Season snapshot: Is network TV dead?

Some new fall shows on the major networks, like ABC's "Nashville," had plenty of buzz but low ratings.

Story highlights

  • This year's fall TV season has been good to NBC
  • Fox, ABC and CBS are struggling in comparison
  • Part of the problem is a lack of "big new things"
  • One thing that is working for networks are sitcoms
This season has been very good to NBC.
ABC, CBS and Fox — not so much.
This year's television season is only a few weeks old, but there are already signs about how it's shaping up in the ratings.
The news is not good.
For the first three weeks of the 2012-2013 season, according to Ad Age, ABC, CBS and Fox are all down by double-digits in the key 18-49 demo, which helps sell advertising
Only NBC is up.
(Fortunes for The CW, the netlet co-owned by Warner Bros. and CBS, are still unclear.)
Is network TV dying?
According to Robert Thompson, director of The Bleier Center for Television and Popular Culture at Syracuse University, it's not that simple.

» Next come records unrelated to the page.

Relaxed structures: F-43m ZnS(100) on I-42m Cu2ZnGeS4(001)

2 cells of ZnS(100) on 1 of Cu2ZnGeS4(001), with [001] along [100]; the film is strained by −2.0% and −2.0% in the plane and +2.5% along its normal. The learned potential PET-MAD placed the film on the substrate, for up to three pairs of terminations. DFT then relaxed up to 6 Å on each side of the interface, with the rest of the substrate held and the rest of the film rigid, and the same atoms of each slab alone.

The strained slab of F-43m ZnS(100) alone (14 S and 14 Zn atoms), relaxed in r2SCAN+rVV10:
28
Lattice="5.2623 0 0 0 5.2623 0 0 0 30.24" pbc="T T F"
Zn 5.259 2.618 6.595
S 1.484 1.134 6.816
S 3.779 4.104 6.819
Zn 2.633 2.616 8.239
Zn 0.004 5.248 8.24
S 3.96 1.314 9.625
S 1.307 3.922 9.625
Zn 0.002 2.617 11.008
Zn 2.634 5.249 10.987
S 1.316 1.3 12.37
S 3.947 3.932 12.37
Zn 2.631 2.616 13.746
Zn 0 5.247 13.746
S 3.947 1.3 15.122
S 1.316 3.932 15.122
Zn 0 2.616 16.498
Zn 2.631 5.247 16.498
S 1.316 1.3 17.874
S 3.947 3.932 17.874
Zn 2.63 2.617 19.229
Zn 5.261 5.248 19.251
S 3.933 1.313 20.621
S 1.325 3.921 20.622
Zn 5.258 2.618 22.002
Zn 2.629 5.247 22.002
S 1.144 1.132 23.421
S 4.115 4.101 23.426
Zn 2.628 2.618 23.645

The interface (10 Cu, 5 Ge, 34 S and 19 Zn atoms), relaxed in r2SCAN+rVV10:
68
Lattice="5.2623 0 0 0 5.2623 0 0 0 60.48" pbc="T T F"
Cu 2.623 0.004 7.113
S 1.218 1.538 7.371
S 4.032 3.737 7.37
Zn 5.259 0.003 8.703
Ge 2.628 2.635 8.748
S 3.899 1.348 10.101
S 1.359 3.926 10.101
Cu 2.632 0.003 11.405
Cu 0.004 2.632 11.378
S 1.276 1.276 12.698
S 3.986 3.986 12.698
Ge 0 0 14.044
Zn 2.631 2.631 14.044
S 3.986 1.276 15.389
S 1.276 3.986 15.389
Cu 2.631 0 16.689
Cu 0 2.631 16.689
S 1.355 1.355 17.988
S 3.907 3.907 17.988
Zn 0 0 19.334
Ge 2.631 2.631 19.334
S 3.907 1.355 20.679
S 1.355 3.907 20.679
Cu 2.631 0 21.979
Cu 0 2.631 21.979
S 1.276 1.276 23.278
S 3.986 3.986 23.278
Ge 0 0 24.624
Zn 2.631 2.631 24.624
S 3.986 1.276 25.969
S 1.276 3.986 25.969
Cu 2.627 0.003 27.269
Cu 5.261 2.633 27.285
S 1.356 1.349 28.566
S 3.903 3.923 28.568
Ge 2.631 2.639 29.916
Zn 5.254 0.004 29.956
S 3.965 1.459 31.275
S 1.258 3.773 31.273
Cu 2.331 0.226 32.063
S 1.173 1.191 33.746
Zn 2.429 2.013 35.338
Zn 0.355 5.187 35.332
S 3.997 0.978 36.647
S 1.382 3.627 36.655
Zn 0.019 2.338 38.024
Zn 2.682 4.944 38.053
S 1.347 1.013 39.401
S 3.989 3.635 39.421
Zn 2.67 2.322 40.785
Zn 0.038 4.953 40.785
S 3.985 1.007 42.161
S 1.354 3.638 42.161
Zn 0.038 2.322 43.537
Zn 2.67 4.953 43.537
S 1.354 1.007 44.913
S 3.985 3.638 44.913
Zn 2.67 2.322 46.289
Zn 0.038 4.953 46.289
S 1.354 3.638 47.649
S 3.986 1.006 47.675
Zn 0.052 2.34 49.036
Zn 2.651 4.939 49.037
S 1.353 1.009 50.421
S 3.986 3.641 50.422
Zn 4.996 0.001 51.73
Zn 2.974 2.024 51.725
S 3.98 1.009 53.35

The strained slab of F-43m ZnS(100) alone (14 S and 14 Zn atoms), relaxed in r2SCAN+rVV10:
28
Lattice="5.2623 0 0 0 5.2623 0 0 0 33.6" pbc="T T F"
S 1.339 1.017 6.968
Zn 0.341 0.006 8.604
Zn 2.349 2.014 8.605
S 3.975 1.01 9.918
S 1.343 3.642 9.918
Zn 0.01 2.344 11.303
Zn 2.676 4.941 11.303
S 1.342 1.01 12.664
S 3.973 3.641 12.686
Zn 2.658 2.326 14.047
Zn 0.026 4.957 14.047
S 3.973 1.01 15.423
S 1.342 3.642 15.423
Zn 0.026 2.326 16.799
Zn 2.658 4.957 16.799
S 1.342 1.01 18.175
S 3.973 3.642 18.175
Zn 2.658 2.326 19.551
Zn 0.026 4.957 19.551
S 3.973 1.01 20.937
S 1.342 3.642 20.912
Zn 0.04 2.344 22.299
Zn 2.639 4.942 22.299
S 1.341 1.013 23.684
S 3.974 3.645 23.684
Zn 4.984 0.004 24.992
Zn 2.961 2.027 24.987
S 3.968 1.013 26.613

"Network TV is certainly not where it was back in the years of the 'Milton Berle Show,'" he said. But he added that the major networks still have the most money, and can grab the most eyeballs, even if viewers have scrambled their viewing habits.
It's not that no one is watching TV — it's just that they're watching it across many different platforms, like laptops and tablets or through streaming services like Hulu.

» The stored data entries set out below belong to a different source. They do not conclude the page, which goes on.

B -0.002 3.595 0.002
B 3.596 3.597 0.001
B 7.192 3.595 0.003
B 10.784 3.593 0.003
B 1.799 5.396 0.003
B 5.393 5.391 0.003
B 8.99 5.387 -0.001
B 0.004 7.194 0.001
B 3.594 7.193 0.005
B 7.19 7.171 -0.007
B 1.798 8.994 0.003
B 5.382 8.979 0.008
B 0.003 10.789 -0.001
B 3.588 10.792 0.001
B 1.794 12.585 0
N 4.478 -0.885 0.903
N 8.079 -0.899 0.903
N 11.702 -0.884 0.897
N -0.897 0.902 0.898
N 2.692 0.902 0.896
N 6.29 0.901 0.899
N 9.887 0.898 0.9
N 0.898 2.698 0.896
N 4.495 2.698 0.896
N 8.091 2.697 0.9
N 11.686 2.696 0.899
N 2.697 4.495 0.897
N 6.293 4.495 0.899
N 9.887 4.494 0.899
N 0.9 6.293 0.898
N 4.491 6.29 0.9
N 8.09 6.292 0.897
N -0.897 8.09 0.898
N 2.697 8.094 0.901
N 6.279 8.077 0.895
N 0.899 9.891 0.9
N -0.898 11.688 0.898
N 2.694 11.688 0.901
N 0.898 13.484 0.897
B 3.574 -1.791 1.805
B 10.833 -1.755 1.804
B 1.795 -0.001 1.792
B 5.377 0.027 1.804
B 8.992 0.015 1.803
B 0.002 1.799 1.792
B 3.594 1.802 1.791
B 7.193 1.803 1.798
B 10.788 1.802 1.799
B 1.799 3.595 1.791
B 5.396 3.595 1.795
B 8.989 3.596 1.798
B 0.001 5.393 1.793
B 3.593 5.391 1.796
B 7.19 5.389 1.799
B -1.788 7.182 1.794
B 1.796 7.192 1.798
B 5.379 7.177 1.803
B 0.002 8.99 1.797
B 3.586 8.987 1.805
B -1.786 10.789 1.798
B 1.794 10.787 1.799
B 0.003 12.585 1.796
B 7.14 -1.694 1.864
N 4.452 -2.689 2.739
N 2.69 -0.897 2.697
N 9.891 -0.894 2.7
N 6.268 -0.847 2.737
N 0.9 0.895 2.689
N 4.488 0.908 2.697
N 8.092 0.904 2.701
N -0.899 2.697 2.693
N 2.7 2.697 2.689
N 6.295 2.698 2.695
N 9.889 2.699 2.696
N 0.9 4.493 2.692
N 4.498 4.494 2.692
N 8.092 4.496 2.695
N -0.897 6.289 2.693
N 2.695 6.292 2.696
N 6.29 6.292 2.696
N -2.683 8.076 2.696
N 0.896 8.09 2.696
N 4.49 8.089 2.699
N -0.899 9.889 2.697
N 2.691 9.888 2.701
N 0.897 11.685 2.696
N 8.011 -2.623 2.764
B 7.148 -3.597 3.644
B 5.371 -1.785 3.624
B 8.998 -1.753 3.642
B 3.595 -0.001 3.591
B 7.189 0.031 3.62
B -1.8 1.8 3.586
B 1.81 1.786 3.573
B 5.398 1.803 3.593
B 8.993 1.805 3.599
B 0 3.595 3.576
B 3.608 3.592 3.579
B 7.196 3.596 3.593
B 10.784 3.599 3.59
B -1.803 5.396 3.584
B 1.796 5.395 3.584
B 5.394 5.39 3.594
B 8.988 5.392 3.595
B -3.596 7.183 3.597
B -0.002 7.193 3.59
B 3.589 7.19 3.597
B 7.182 7.183 3.602
B -1.789 8.988 3.598
B 1.792 8.99 3.596
B 5.377 8.98 3.609
N 8.086 -4.495 4.498
N 6.274 -2.694 4.515
N 4.487 -0.895 4.506
N 8.092 -0.88 4.515
N 2.702 0.892 4.486
N 6.294 0.912 4.506
N -2.698 2.7 4.49
N 0.911 2.684 4.472
N 4.502 2.696 4.487
N 8.094 2.7 4.496
N -0.901 4.494 4.484
N 2.708 4.493 4.479
N 6.298 4.495 4.49
N -2.698 6.291 4.493
N 0.895 6.29 4.492
N 4.494 6.293 4.493
N 8.089 6.293 4.493
N -4.498 8.077 4.507
N -0.899 8.088 4.496
N 2.691 8.091 4.494
N 6.289 8.09 4.496
B 0.019 1.744 5.33
B 1.847 3.574 5.331
B 7.184 -5.401 5.404
B 5.38 -3.6 5.41
B 3.591 -1.805 5.4
B 7.19 -1.793 5.41
B 1.809 -0.028 5.372
B 5.399 0.001 5.398
B 3.619 1.782 5.372
B 7.197 1.805 5.399
B -1.811 3.607 5.364
B 5.409 3.595 5.381
B -3.602 5.396 5.39
B -0.017 5.401 5.366
B 3.604 5.397 5.382
B 7.193 5.392 5.393
B -5.399 7.183 5.402
B -1.804 7.195 5.389
B 1.792 7.202 5.385
B 5.391 7.19 5.397
N -0.902 2.676 6.245
N 6.29 -4.497 6.296
N 4.489 -2.701 6.299
N 2.699 -0.907 6.292
N 6.294 -0.898 6.297
N 0.909 0.869 6.265
N 4.501 0.895 6.291
N 2.716 2.685 6.273
N 6.297 2.699 6.293
N -2.693 4.493 6.295
N 0.915 4.48 6.256
N 4.512 4.496 6.275
N 8.091 4.496 6.292
N -4.498 6.29 6.295
N -0.9 6.286 6.295
N 2.691 6.302 6.279
N 6.294 6.294 6.291
N -2.699 8.09 6.293
N 0.894 8.09 6.293
B 0.21 3.353 6.851
B 1.85 1.717 7.128
B 3.647 3.591 7.149
B 5.395 -1.803 7.193
B 3.611 -0.019 7.183
B 5.408 1.792 7.186
B -1.837 5.427 7.183
B 1.803 5.431 7.164
B 5.407 5.398 7.189
N 0.853 2.619 7.986
H -0.394 3.911 8.004
N 2.769 4.564 8.016
N 6.293 -2.699 8.09
N 4.498 -0.904 8.089
N 2.707 0.886 8.085
N -2.697 2.708 8.098
N 4.5 2.695 8.088
N -1.033 4.624 8.248
B 5.392 -3.596 8.986
B 3.595 -1.802 8.987
B 1.796 -0.014 8.988
B -0.054 1.75 8.993
B 3.64 1.758 8.985
Si 1.809 3.608 8.995
B -1.885 3.611 9.064
N 4.493 -2.697 9.886
N 2.695 -0.899 9.887
N 0.892 0.902 9.883
N -0.913 2.705 9.89
N 2.762 2.626 9.955
B 1.791 1.76 10.828
N 2.697 -2.696 11.687
N 0.896 0.897 13.486

A periodic cell (B127HN128Si), relaxed in HSE06:
257
Lattice="-7.1926 7.1926 7.1926 7.1926 -7.1926 7.1926 7.1926 7.1926 -7.1926" pbc="T T T"
B 7.2 5.387 -5.379
B 5.394 7.193 -5.384
N 4.496 4.494 -4.49
N 8.095 4.492 -4.487
N 6.295 6.292 -4.491
N 4.494 8.093 -4.492
B 3.599 3.599 -3.594
B 7.191 3.595 -3.592
B 5.394 5.394 -3.593
B 3.596 7.193 -3.593
N 4.497 2.698 -2.696
N 8.088 2.699 -2.696
N 2.705 4.504 -2.697
N 6.293 4.496 -2.695
N 4.497 6.295 -2.696
N 2.699 8.09 -2.696
N 6.292 8.09 -2.696
B 3.599 1.8 -1.799
B 7.189 1.798 -1.798
B 10.77 1.817 -1.802
B 1.812 3.611 -1.799
B 5.394 3.596 -1.798
B 8.985 3.602 -1.797
B 3.599 5.398 -1.798
B 7.191 5.396 -1.797
B 1.798 7.193 -1.798
B 5.395 7.192 -1.797
B 3.599 8.988 -1.797
B 1.806 10.781 -1.795
N 0.901 0.901 -0.897
N 8.088 0.9 -0.898
N 11.652 0.935 -0.863
N 2.7 2.7 -0.899
N 6.293 2.696 -0.901
N 9.882 2.705 -0.899
N 0.901 4.5 -0.899
N 4.495 4.495 -0.9
N 8.09 4.497 -0.9
N 2.696 6.295 -0.9
N 6.293 6.294 -0.899
N 0.899 8.091 -0.899
N 4.496 8.091 -0.9
N 2.703 9.884 -0.898
N 0.918 11.669 -0.891
B 3.599 0 0.002
B 7.189 0 0
B 10.77 -0.003 0.019
B 1.802 1.8 0.002
B 5.393 1.796 -0.002
B 8.985 1.8 0.002
B 0.002 3.606 0.005
B 3.597 3.595 -0.002
B 7.191 3.595 -0.002
B 1.796 5.396 -0.003
B 5.394 5.393 -0.002
B 3.594 7.192 -0.003
B 1.8 8.989 0
B 0.006 10.778 0.007
B 0.035 -0.004 0.062
N 0.927 -0.902 0.931
N 4.497 -0.898 0.9
N 8.088 -0.897 0.901
N 11.682 -0.902 0.915
N -0.896 0.905 0.915
N 2.7 0.899 0.901
N 6.293 0.898 0.898
N 9.882 0.899 0.907
N 0.898 2.699 0.901
N 4.495 2.692 0.894
N 8.09 2.697 0.899
N -0.901 4.499 0.901
N 2.693 4.493 0.893
N 6.293 4.489 0.891
N 0.89 6.294 0.892
N 4.489 6.293 0.892
N -0.9 8.09 0.9
N 2.695 8.092 0.897
N 0.902 9.884 0.904
N -0.896 11.66 0.931
B 3.599 -1.796 1.801
B 7.191 -1.793 1.797
B 10.784 -1.8 1.807
B 1.812 -0.001 1.813
B 5.394 0 1.798
B 8.985 0.001 1.804
B 0.002 1.803 1.807
B 3.597 1.796 1.797
B 7.191 1.796 1.797
B 10.787 1.8 1.804
B -1.799 3.602 1.804
B 1.796 3.595 1.797
B 5.392 3.588 1.79
B 8.989 3.598 1.8
B -0.005 5.396 1.797
B 3.59 5.389 1.787
B 7.194 5.393 1.782
B -1.799 7.193 1.798
B 1.783 7.191 1.784
B 5.394 7.193 1.781
B -0.002 8.988 1.801
B 3.594 8.993 1.795
B -1.797 10.775 1.813
B 1.8 10.787 1.8
N 6.293 6.294 2.645
N 4.496 -2.692 2.696
N 8.095 -2.689 2.694
N 2.705 -0.898 2.706
N 6.293 -0.897 2.698
N 9.888 -0.897 2.701
N 0.901 0.899 2.702
N 4.495 0.898 2.697
N 8.09 0.898 2.699
N -0.901 2.699 2.701
N 2.693 2.692 2.695
N 6.293 2.69 2.691
N 9.89 2.697 2.698
N -2.697 4.497 2.699
N 0.891 4.492 2.694
N 4.487 4.476 2.678
N 8.092 4.495 2.697
N -0.901 6.294 2.698
N 2.665 6.291 2.669
N -2.696 8.092 2.697
N 0.894 8.091 2.696
N 4.493 8.094 2.695
N -0.9 9.882 2.706
N 2.696 9.891 2.698
B 3.591 -3.587 3.594
B 7.2 -3.58 3.589
B 1.8 -1.797 3.601
B 5.394 -1.795 3.596
B 8.992 -1.793 3.598
B 0 0 3.6
B 3.599 0 3.6
B 7.191 0.001 3.597
B -1.799 1.798 3.6
B 1.796 1.795 3.598
B 5.394 1.796 3.595
B 8.992 1.796 3.598
B -3.594 3.595 3.598
B -0.005 3.595 3.598
B 3.59 3.585 3.59
B 7.194 3.581 3.595
B -1.8 5.396 3.597
B 1.782 5.387 3.589
B 5.39 5.38 3.582
B -3.594 7.193 3.595
B -0.004 7.193 3.596
B 3.535 7.189 3.561
B -1.798 8.988 3.6
B 1.789 8.996 3.594
N 4.326 6.217 4.418
N 4.489 -4.48 4.492
N 8.12 -4.464 4.492
N 2.695 -2.693 4.497
N 6.295 -2.693 4.494
N 0.899 -0.899 4.497
N 4.497 -0.898 4.497
N 8.091 -0.897 4.496
N 2.696 0.898 4.497
N 6.293 0.899 4.496
N -2.696 2.696 4.496
N 0.89 2.69 4.496
N 4.489 2.69 4.495
N 8.098 2.69 4.496
N 6.293 4.443 4.496
N -4.488 4.489 4.496
N -0.901 4.496 4.496
N 2.665 4.467 4.492
N -2.697 6.294 4.496
N 0.894 6.292 4.494
H 6.289 6.298 4.5
N -4.488 8.098 4.495
N -0.9 8.09 4.497
N 2.682 8.098 4.492
Si 5.475 7.112 5.314
B 7.228 -5.333 5.391
B 5.394 -3.586 5.395
B 3.596 -1.795 5.395
B 7.193 -1.795 5.394
B 1.798 0 5.395
B 5.395 0.001 5.394
B -0.004 1.795 5.395
B 3.594 1.795 5.394
B 7.194 1.796 5.395
B -1.799 3.596 5.395
B 1.783 3.582 5.393
B 5.394 3.579 5.395
B -3.594 5.393 5.395
B -0.004 5.394 5.394
B 3.535 5.359 5.391
B 7.207 5.38 5.399
B -5.378 7.193 5.395
B -1.799 7.192 5.394
B 1.787 7.193 5.395
N 6.297 -4.48 6.3
N 4.494 -2.693 6.295
N 2.699 -0.898 6.292
N 6.292 -0.898 6.292
N 0.899 0.899 6.292
N 4.496 0.898 6.293
N -0.9 2.698 6.292
N 2.695 2.695 6.293
N 6.294 2.69 6.3
N -2.696 4.495 6.294
N 0.894 4.494 6.293
N 4.493 4.493 6.296
N -4.488 6.293 6.3
N -0.9 6.295 6.292
N 2.682 6.29 6.3
N -2.697 8.091 6.293
N 6.37 6.217 6.463
B 5.398 -5.375 7.212
B 3.594 -3.591 7.195
B 1.8 -1.796 7.191
B 5.394 -1.795 7.193
B 0.002 0.001 7.191
B 3.599 0.001 7.19
B 7.189 0 7.19
B -1.798 1.8 7.19
B 1.8 1.798 7.191
B 5.395 1.795 7.195
B -3.594 3.595 7.192
B -0.002 3.599 7.19
B 3.594 3.593 7.195
B -5.384 5.389 7.199
B -1.798 5.398 7.19
B 1.789 5.392 7.198
B 5.398 5.359 7.254
N 4.495 -4.487 8.1
N 2.697 -2.696 8.092
N 0.905 -0.899 8.084
N 4.497 -0.898 8.09
N -0.898 0.905 8.084
N 2.703 0.9 8.086
N -2.697 2.7 8.089
N 0.902 2.702 8.086
N 4.496 2.695 8.094
N -4.49 4.493 8.096
N -0.9 4.504 8.084
N 2.696 4.496 8.093
B 3.598 -1.796 8.989
B 1.806 0.003 8.983
B 0.006 1.805 8.98
B 3.598 1.798 8.989
B -1.797 3.611 8.977
B 1.8 3.598 8.989
N 2.705 -0.899 9.884
N 0.918 0.907 9.871
N -0.896 2.729 9.862
N 2.703 2.702 9.887
B 1.814 -1.799 10.788
B 0.014 0.004 10.775
B 1.809 1.805 10.783
B -1.794 1.86 10.754
N -0.822 1.068 11.611
N 0.951 -0.898 11.689

A periodic cell (B127HN128Si, charge +2), relaxed in DD-r2SCAN (22.4% exact exchange):
257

In this "multichannel universe, narrow-casting is the order of the day," Thompson said.
With so many options, people tend to seek out what's tailored to their tastes, which helps explain the explosion of cable channels since the 1980s.
In 2009, they accounted for more than 40 percent of household viewing, according to Nielsen, while networks made up 25 percent.
"The Walking Dead" is one of TV's biggest shows, dominating its time slot and the cultural conversation — and it's on AMC.
By comparison, Thompson said, part of the networks' problem has been a lack of "big new things:" the shows that can pull people back to their couches.
In 2011, it was "The Voice" on NBC; in 2009, it was ABC's "Modern Family."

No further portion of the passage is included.